There’s a thin line between ornery and annoying. Annoying is manageable. The kids have to go to bed sometime. When the yappy dog down the street starts barking, you can close the windows. And nobody’s making you watch Leno.
But ornery? Ornery you can slap down and it’ll pop right back up - angrier. Ornery like the thick, spiny weeds in the garden. Ornery like Courtney Love’s career.
There’s resilience in ornery - fierce, nasty resilience. So when the book on Brock Lesnar is written, any sportswriter who focuses on the Minnesotan’s famous surly reticence will likewise have to acknowledge that the things that make Lesnar so damn unlikeable may just be the things that make him so damn good.
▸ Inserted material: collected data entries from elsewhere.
Relaxed structures: ZrO2

The amount of Y in strained ZrO2 was varied, by putting it in place of one Zr atom in cells of 24 and 12 atoms. In each cell the atoms and the lattice normal to the strained plane relaxed.

ZrO2 (Ccce), under +1.5% of biaxial strain in the (110) plane, relaxed in PBE (GPAW):
{"group": "Ccce", "origin": 2, "cell": {"a": 5.069, "b": 5.2, "c": 5.359}, "sites": [["O", "8h", 0.25, 0, 0.4357], ["Zr", "4b", 0, 0.25, 0.75]]}

Y substituting for Zr in ZrO2 (Ccce), under +1.5% of biaxial strain in the (110) plane, 12.5% Y, spin-polarized, relaxed in PBE (GPAW):
{"group": "F222", "cell": {"a": 10.25, "b": 10.4, "c": 10.719}, "sites": [["O", "16k", 0.1138, 0.1128, 0.6552], ["O", "16k", 0.1241, 0.1238, 0.1575], ["O", "16k", 0.1273, 0.1282, 0.4081], ["O", "16k", 0.1339, 0.136, 0.8949], ["Y", "4a", 0, 0, 0], ["Zr", "4b", 0, 0, 0.5], ["Zr", "8h", 0.25, 0.25, 0.0011], ["Zr", "8i", 0.25, 0.0013, 0.75], ["Zr", "8j", 0.0024, 0.25, 0.75]]}

Y substituting for Zr in ZrO2 (Ccce), under +1.5% of biaxial strain in the (110) plane, 25% Y, relaxed in PBE (GPAW):
{"group": "I-42m", "cell": {"a": 5.2, "c": 10.719}, "sites": [["O", "8i", 0.2312, 0.2312, 0.6017], ["O", "8i", 0.2364, 0.2364, 0.8423], ["Y", "2a", 0, 0, 0], ["Zr", "2b", 0, 0, 0.5], ["Zr", "4d", 0, 0.5, 0.25]]}

Relaxed crystal structures

Y2Co3Si5 (C2/c), relaxed in r2SCAN:
{"group": "C2/c", "cell": {"a": 10.703, "b": 11.355, "c": 5.493, "beta": 118.73}, "sites": [["Y", "8f", 0.2343, 0.1351, 0.2362], ["Co", "4e", 0, 0.5042, 0.25], ["Co", "8f", 0.0998, 0.1376, 0.6269], ["Si", "4e", 0, 0.0116, 0.25], ["Si", "4e", 0, 0.2681, 0.25], ["Si", "4e", 0, 0.7163, 0.25], ["Si", "8f", 0.1608, 0.4001, 0.1633]]}
Relaxed structures: Lu2LaIn5Ga4

One point defect at a time was put into Lu2LaIn5Ga4: In vacancy (site 2 of 5); La-on-In antisite (site 5 of 5). The perfect cell has 24 atoms. Its lattice was held, and the atoms relaxed.

Lu2LaIn5Ga4 (Pmm2), relaxed in PBEsol (GPAW):
{"group": "Pmm2", "cell": {"a": 4.405, "b": 4.466, "c": 13.262}, "sites": [["Ga", "1b", 0, 0.5, 0.8361], ["Ga", "1c", 0.5, 0, 0.4985], ["Ga", "1c", 0.5, 0, 0.8371], ["Ga", "1d", 0.5, 0.5, 0.6772], ["In", "1b", 0, 0.5, 0.1631], ["In", "1b", 0, 0.5, 0.5006], ["In", "1c", 0.5, 0, 0.163], ["In", "1d", 0.5, 0.5, 0.3383], ["In", "1d", 0.5, 0.5, 0.9877], ["La", "1a", 0, 0, 0.673], ["Lu", "1a", 0, 0, 0.335], ["Lu", "1a", 0, 0, 0.9904]]}

A neutral In vacancy (site 2 of 5) in Lu2LaIn5Ga4 (Pmm2), 24-atom cell, relaxed in PBEsol (GPAW):
23
Lattice="-4.4048 4.4664 0 -4.4048 -4.4664 0 4.4048 0 13.2616" pbc="T T T"
In -4.378 -2.233 2.103
In -6.607 0.046 2.104
In -2.202 -0.046 2.104
In -4.431 2.233 2.103
In -2.202 -2.233 4.431
Lu -4.405 0 4.424
Lu 0 0 4.424
In -2.202 2.233 4.401
In -4.364 -2.233 6.617
In -0.04 -2.233 6.617
Ga -2.202 0.032 6.579
Ga -2.202 4.435 6.579
Ga -2.202 2.233 8.834
La -4.405 0 8.923
La 0 0 8.923
Ga -2.202 -2.233 9.514
Ga 0.237 -2.233 11.155
Ga 2.202 -0.237 11.162
Ga -2.202 0.237 11.162
Ga -0.237 2.233 11.155
In -2.202 -2.233 12.973
Lu -4.405 0 13.142
Lu 0 0 13.142

A neutral La-on-In antisite (site 5 of 5) in Lu2LaIn5Ga4 (Pmm2), 24-atom cell, relaxed in PBEsol (GPAW):
24
Lattice="-4.4048 4.4664 0 -4.4048 -4.4664 0 4.4048 0 13.2616" pbc="T T T"
In -4.334 -2.233 2.132
In -2.202 -0.052 2.137
In -6.607 0.052 2.137
In -4.475 2.233 2.132
In -2.202 2.233 4.323
Lu -4.405 0 4.468
Lu 0 0 4.468
La -2.202 -2.233 4.765
Ga -2.202 0.103 6.681
In -4.108 2.233 6.706
In -0.297 2.233 6.706
Ga -2.202 4.363 6.681
Ga -2.202 -2.233 8.678
La -4.405 0 8.935
La 0 0 8.935
Ga -2.202 2.233 9.132
Ga -0.108 -2.233 11.072
Ga -2.202 -0.083 11.079
Ga 2.202 0.083 11.079
Ga 0.108 2.233 11.072
In -2.202 2.233 12.965
Lu -4.405 0 13.075
Lu 0 0 13.075
In -2.202 -2.233 13.229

The human Timex celebrates a gold-plated victory at UFC 116
That Lesnar returned to the MMA cage - one of sports’ least hospitable environments - is story enough. Ravaged by diverticulitis, the UFC heavyweight champion spent the year after his 2009 title win over Frank Mir out of action. The belt was taken up by Shane Carwin in Lesnar’s absence, and we had one of the year’s most intriguing match-ups. Lesnar had previously relied on monstrous size for intimidation, outweighing Mir by 20 pounds at UFC 100, but in Carwin he’d be facing a near-clone. Without a size disparity and coming off a crippling illness, would Lesnar be able to exploit a psychological edge?
It turns out he didn’t have to. Carwin had no problems getting to Lesnar early and often, peppering him with shots that put Lesnar on his back and in deep trouble. But for all the punches Carwin landed, he just didn’t quite have enough to finish off Lesnar. Not that it wasn’t close. Inferior referees would have stopped the fight after witnessing Carwin’s hurricane of blows, but Lesnar was defending himself and Josh Rosenthal rightly and admirably let the fight continue to see if Lesnar could weather the punishment.
When the bell rang for the second round, it was Carwin that had wilted. Cut near both eyes, Lesnar nonetheless had the bigger gas tank. He used it to take Carwin down, grapple to a dominant back position, and - shocker of shockers - finish the fight the one way nobody thought it would end: a submission hold. One well-cinched arm triangle choke later, Lesnar popped up to the top of the cage, undisputed title waiting for him, and mimicked Carwin’s shots landing on his chin. But this time, Brock was smiling, not wobbling.